First, we need to stop competing with malls on malls' terms. Going down that road has killed more downtowns than it has helped.
And we need to stop catering to the needs of suburban residents. Yes, we can make DTSJ attractive to suburbanites, but that will only come with time.
Downtowns need (a) residents, (b) workers, (c) a balance between the two, (d) and to be a comfortable place to just be and just go outside for a walk.
Look at many of the great metros of the world. Yeah, there's the given skyscrapers and towering financial districts; they're impressive and look great on a post card or as part of a skyline. But so much life is found in shorter neighborhoods, 3-10 stories intermixed, with narrow streets and pedestrian paseos forming "outdoor rooms."
But SJ political leadership has been so focused on long-term visions that it has generally ignored that great places tend to be built incrementally, made great by generations of buildings and residents and businesses. Yes, those big anchors--think Whole Foods on the Alameda--help, but they're just the inflection point, the signal that it is now safe for bigger investors to come in; they are not the underlying changes that got us to that point.
Once we try to master plan an area or otherwise hold it static, once we prevent adaptation over time, we get places that lose their charm and luster.
Santa Row is a nice simulacra of a european walkable district, sure.

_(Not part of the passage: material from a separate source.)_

PBEsol on HSE06 geometries gives an aluminum interstitial defect (Alᵢ) in Si (charge +2, spin 1/2, about Td symmetry, nucleus: Si with 4 Si at 2.35 to 2.36 Å, 4.73 Å from the atom with the most spin, mean of 4 alike) (remark: another electronic state than HSE06's; not a gapped ground state in this method; the isotropic part lacks core polarization) an isotropic part of the ²⁹Si hyperfine tensor of 0.17 MHz and an anisotropic part b of the silicon-29 hyperfine interaction (where A∥ = a + 2b) of 0.00 MHz.
DFT-HSE06 gives a silicon vacancy neighboring an oxygen substitutional on carbon (V_{Si}–O_{C}) in 3C-SiC (3C polytype, charge -1, spin 1/2, about Cs symmetry, nucleus: Si with 4 C at 1.83 to 1.91 Å, 1.83 Å from the atom with the most spin, mean of 2 alike) (remark: the isotropic part lacks core polarization) an isotropic part of the ²⁹Si hyperfine tensor of 30.4 MHz and an anisotropic part b of the silicon-29 hyperfine interaction (where A∥ = a + 2b) of 0.98 MHz.
r2SCAN on HSE06 geometries predicts that a carbon substitutional on oxygen neighboring a carbon substitutional on oxygen (C_{O}–C_{O}) in alpha-quartz SiO₂ (P3₂21) (charge -1, spin 1/2, about C1 symmetry, nucleus: Si with 3 O at 1.62 to 1.64 Å and 1 C at 1.80 Å, 1.8 Å from the atom with the most spin) (remark: the isotropic part lacks core polarization) has an isotropic part of the ²⁹Si hyperfine tensor of 13.8 MHz and an anisotropic part b of the silicon-29 hyperfine interaction (where A∥ = a + 2b) of -2.34 MHz.
DFT-HSE06 gives a nitrogen vacancy (V_{N}) in β-Si₃N₄ (charge -2, spin 1/2, on the N site with 3 Si at a mean 1.74 Å, about Cs symmetry, nucleus: Si with 3 N at 1.79 to 1.82 Å and 1 Si at 2.47 Å, 2.47 Å from the atom with the most spin, mean of 2 alike) (remark: the isotropic part lacks core polarization) an isotropic part of the ²⁹Si hyperfine tensor of -82.3 MHz and an anisotropic part b of the silicon-29 hyperfine interaction (where A∥ = a + 2b) of -15.8 MHz.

But, had it been placed downtown it would have been a walled garden of faux-urbanity, disconnected from the rest of the fabric of downtown. Like a black hole, it would have sucked up a lot of energy and left a no-man's land around it.
If anything, having it down W San Carlos rather than in downtown is better for downtown. It can serve as a secondary node between the two we have an obvious corridor to focus on and develop.